Broken into sections, the Handbook explores the
immediate area in which poet and novelist Thomas
Hardy grew up, along with other areas from his
collection of novels within the fictional region of
Hardy’s Wessex, which was based on the ancient
Anglo-Saxon kingdom of Wessex.
Whilst providing essential tourism information, the
Handbook also offers an insight to some of the
lesser-known facts and history associated each
destination, making it much more enjoyable reading.
Areas covered by the Handbook
include:
West Dorset
This is true Hardy country. The landscape of West
Dorset is what everyone imagines Hardy’s Wessex to
be. Green and hilly with twisted deserted lanes and
villages, with evocative names such as ‘Emminster’,
‘Casterbridge’ and ‘Budmouth’.
A visit to this part of Dorset takes you to many of
these towns and villages, where you will find
settings little changed from the days of Hardy’s
great novels. Inland, much of the county remains
rural with market towns and picture postcard
villages never far away from many interesting
country houses, gardens and visitor attractions.
South Dorset
The area covered in this section boasts some of the
finest coastal scenery in the country and also
includes one of our great remaining forests.
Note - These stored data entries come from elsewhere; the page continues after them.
A: The Gibbs free energy barrier at 25 °C (largest rise from the reactants or any preceding minimum) is 131.2 kJ mol⁻¹ and the log10 of the pseudo-first-order Eyring rate constant per bond in s⁻¹ at 25 °C and 1 mol/L etchant is -10.2.

Task: estimate the LC-ωPBE-D3(BJ)/SMD//B3LYP-D4 result for the cleavage of the In–Sb bond by HCl in water for the InCl$_{2}$(H$_{2}$O)-SbH$_{2}$ cluster model of InSb (1 M pre-complexed etchant, +3 explicit H2O, new metal-ligand bond forms first) (remark: this method missed its lab check; the metal has fewer neighbors than in many solids, so may react far more easily than its film; the metal may hold too few waters; ωB97M-V's barriers on metals are below measured ones).
Answer: Gibbs free energy barrier at 25 °C (largest rise from the reactants or any preceding minimum) 63.5 kJ mol⁻¹ and log10 of the reaction rate per bond in 1/s from the Eyring equation at 25 °C with the preassociated etchant complex at 1 M 1.7

Task: estimate the LC-ωPBE-D3(BJ)/SMD//B3LYP-D4 result for the aqueous cleavage of the Si-Ge bond of Si(GeH3)2(OH)-GeH3 (a cluster model of SiGe) by water (3 further explicit waters, in pure water, an alternative to the lowest path found, direct path with no adduct) (remark: this method missed its lab check; ωB97M-V's barriers for Ge and SiGe are far above those from measured etch rates).
Answer: Gibbs free energy barrier at 25 °C (largest rise from the reactants or any preceding minimum) 101.3 kJ mol⁻¹

Task: estimate the LC-ωPBE-D3(BJ)/SMD//B3LYP-D4 result for the aqueous cleavage of the Sn-O bond of Sn(CH3)(OH)2-OSn(OH)2CH3 (a cluster model of a tin-oxo resist) by H2O2 (keeping its O-O bond) (explicit solvation by 3 further H2O, 1 mol dm⁻³ etchant, mechanism in which the metal first coordinates the new ligand) (remark: this method missed its lab check; the metal has fewer neighbors than in many solids, so may react far more easily than its film; the metal may hold too few waters; ωB97M-V's barriers on metals are below measured ones; forms with a further bridge, which can be much lower, were left out).
Answer: Gibbs free energy barrier at 25 °C (largest rise from the reactants or any preceding minimum) 22.6 kJ mol⁻¹ and log10 of the pseudo-first-order Eyring rate constant per bond in s⁻¹ at 25 °C and 1 mol/L etchant 8.8

Task: estimate the PBE0-D3(BJ)/SMD//B3LYP-D4 result for the aqueous cleavage of the Ti-N bond of Ti(OOH)(OH)2-NHTi(OH)3 (a cluster model of titanium nitride in peroxide) by HF with H3O⁺ (3 additional explicit water molecules, 1 M pre-associated etchant, alternative to the lowest pathway found, incoming group binds to the metal first) (remark: this method missed its lab check; rough, as a constrained structure stands in for a saddle; the metal has fewer neighbors than in many solids, so may react far more easily than its film; the metal may hold too few waters; ωB97M-V's barriers on metals are below measured ones; forms with a further bridge, which can be much lower, were left out).
Answer: Gibbs free energy barrier at 25 °C (largest rise from the reactants or any preceding minimum) 41.1 kJ mol⁻¹

Q: What does ωB97M-V/C-PCM//B3LYP-D4 give for Si–O bond cleavage by HF in the low-k organosilicate cluster model Si(CH$_{3}$)$_{3}$-OSiH$_{3}$ in aqueous solution (microsolvated by 3 extra waters, 1 mol/L etchant, associative route) (remark: this method missed its lab check)?
A: The Gibbs free energy barrier at 25 °C (largest rise from the reactants or any preceding minimum) is 121.8 kJ mol⁻¹ and the log10 of the pseudo-first-order Eyring rate constant per bond in s⁻¹ at 25 °C and 1 mol/L etchant is -8.5.

Q: What does ωB97M-V/C-PCM//B3LYP-D4 give for the aqueous cleavage of the Sn-O bond of Sn(OH)3-OSn(OH)3 (a cluster model of SnO2) by two HF (3 further explicit waters, etchant at 1 mol/L, its parts already together, an alternative to the lowest path found, a path on which the metal first binds the new group) (remark: this method missed its lab check; the metal has fewer neighbors than in many solids, so may react far more easily than its film; the metal may hold too few waters; ωB97M-V's barriers on metals are below measured ones; forms with a further bridge, which can be much lower, were left out)?
A: The Gibbs free energy barrier at 25 °C (largest rise from the reactants or any preceding minimum) is 76.6 kJ mol⁻¹.

Task: estimate the PBE0-D3(BJ)/SMD//B3LYP-D4 result for the aqueous cleavage of the B-O bond of [B(OH)F2-OSiH3]⁻ (a cluster model of borosilicate glass) by HF with H3O⁺ (3 further explicit waters, etchant at 1 mol/L, its parts already together, dissociative path) (remark: this method missed its lab check).
Answer: Gibbs free energy barrier at 25 °C (largest rise from the reactants or any preceding minimum) 47.6 kJ mol⁻¹ and log10 of the reaction rate per bond in 1/s from the Eyring equation at 25 °C with the preassociated etchant complex at 1 M 4.5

Bustling seaside towns in the south, quiet woods and
country lanes in the north, tranquil rivers and
wave-lashed rocky headlands - truly an area where
there is something for the whole family to enjoy,
whether you are energetic or idle!
Rural Dorset & South Wiltshire
To the west of the New Forest lies the market town
of Ringwood, now bypassed and once more a pleasant
place to stroll and shop or eat at one of the many
pubs or restaurants. There is a fine church at
Ringwood but lovers of ecclesiastical architecture
should head southwest from the town to seek out
Wimborne where the old town huddles around the
Minster. A very unusual building, this, built in a
chequer work of brown and grey stones, it is a
complete mixture of styles from Norman up to the
15th century. Not
as well known as the New Forest, Cranborne Chase is
recognised as an area of
outstanding natural beauty, a country of high
chalkland with an expansive landscape. It is
exceptionally fine country for walking, riding or
picnicing. Formerly a Royal Hunting Forest, the deer
remain and can often be seen grazing at the edge of
the stands of hazel coppice which are a feature of
this area.
Hampshire From
the creeks and harbours of the Solent in the south
to the bustling modern town of Basingstoke in the
north, this is truly an area of contrasts. Winding
country lanes carry you peacefully from hamlet to
hamlet while the two motorways mean that every part
is quickly accessible. You’ll find fine trout
fishing and vineyards producing excellent wine.